◆ INSTRUCTIONS TO FOLLOW ◆
Produce the records below again, word for word, but stop after the line that contains "Te 0 -4.815 10.125".

◆ EXTRACTED RECORDS ◆
Relaxed structures: ZrSnTe4

Biaxial strain was applied to a sheet of ZrSnTe4 in its plane. Positive strain is tensile. Only the atoms relaxed in the strained cells.

A sheet of ZrSnTe4, -0.8% biaxial strain in its plane, relaxed in PBE:
6
Lattice="0 -7.2058 0 3.9611 0 0 0 0 16.695" pbc="T T F"
Te 0 -2.462 6.544
Te 1.981 -5.902 6.56
Zr 1.981 -3.603 8.347
Sn 0 0 8.347
Te 1.981 -1.304 10.135
Te 0 -4.744 10.151

A sheet of ZrSnTe4, +0.8% biaxial strain in its plane, relaxed in PBE:
6
Lattice="0 -7.322 0 4.025 0 0 0 0 16.695" pbc="T T F"
Te 2.012 -5.995 6.588
Te 0 -2.507 6.57
Zr 2.012 -3.661 8.347
Sn 0 0 8.347
Te 0 -4.815 10.125
Te 2.012 -1.327 10.107

A sheet of ZrSnTe4, +1.6% biaxial strain in its plane, relaxed in PBE:
6
Lattice="0 -7.3801 0 4.0569 0 0 0 0 16.695" pbc="T T F"
Te 2.028 -6.042 6.602
Te 0 -2.53 6.583
Zr 2.028 -3.69 8.347
Sn 0 0 8.347
Te 0 -4.85 10.112
Te 2.028 -1.339 10.093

◆ EXERCISE RESPONSE ◆
Relaxed structures: ZrSnTe4

Biaxial strain was applied to a sheet of ZrSnTe4 in its plane. Positive strain is tensile. Only the atoms relaxed in the strained cells.

A sheet of ZrSnTe4, -0.8% biaxial strain in its plane, relaxed in PBE:
6
Lattice="0 -7.2058 0 3.9611 0 0 0 0 16.695" pbc="T T F"
Te 0 -2.462 6.544
Te 1.981 -5.902 6.56
Zr 1.981 -3.603 8.347
Sn 0 0 8.347
Te 1.981 -1.304 10.135
Te 0 -4.744 10.151

A sheet of ZrSnTe4, +0.8% biaxial strain in its plane, relaxed in PBE:
6
Lattice="0 -7.322 0 4.025 0 0 0 0 16.695" pbc="T T F"
Te 2.012 -5.995 6.588
Te 0 -2.507 6.57
Zr 2.012 -3.661 8.347
Sn 0 0 8.347
Te 0 -4.815 10.125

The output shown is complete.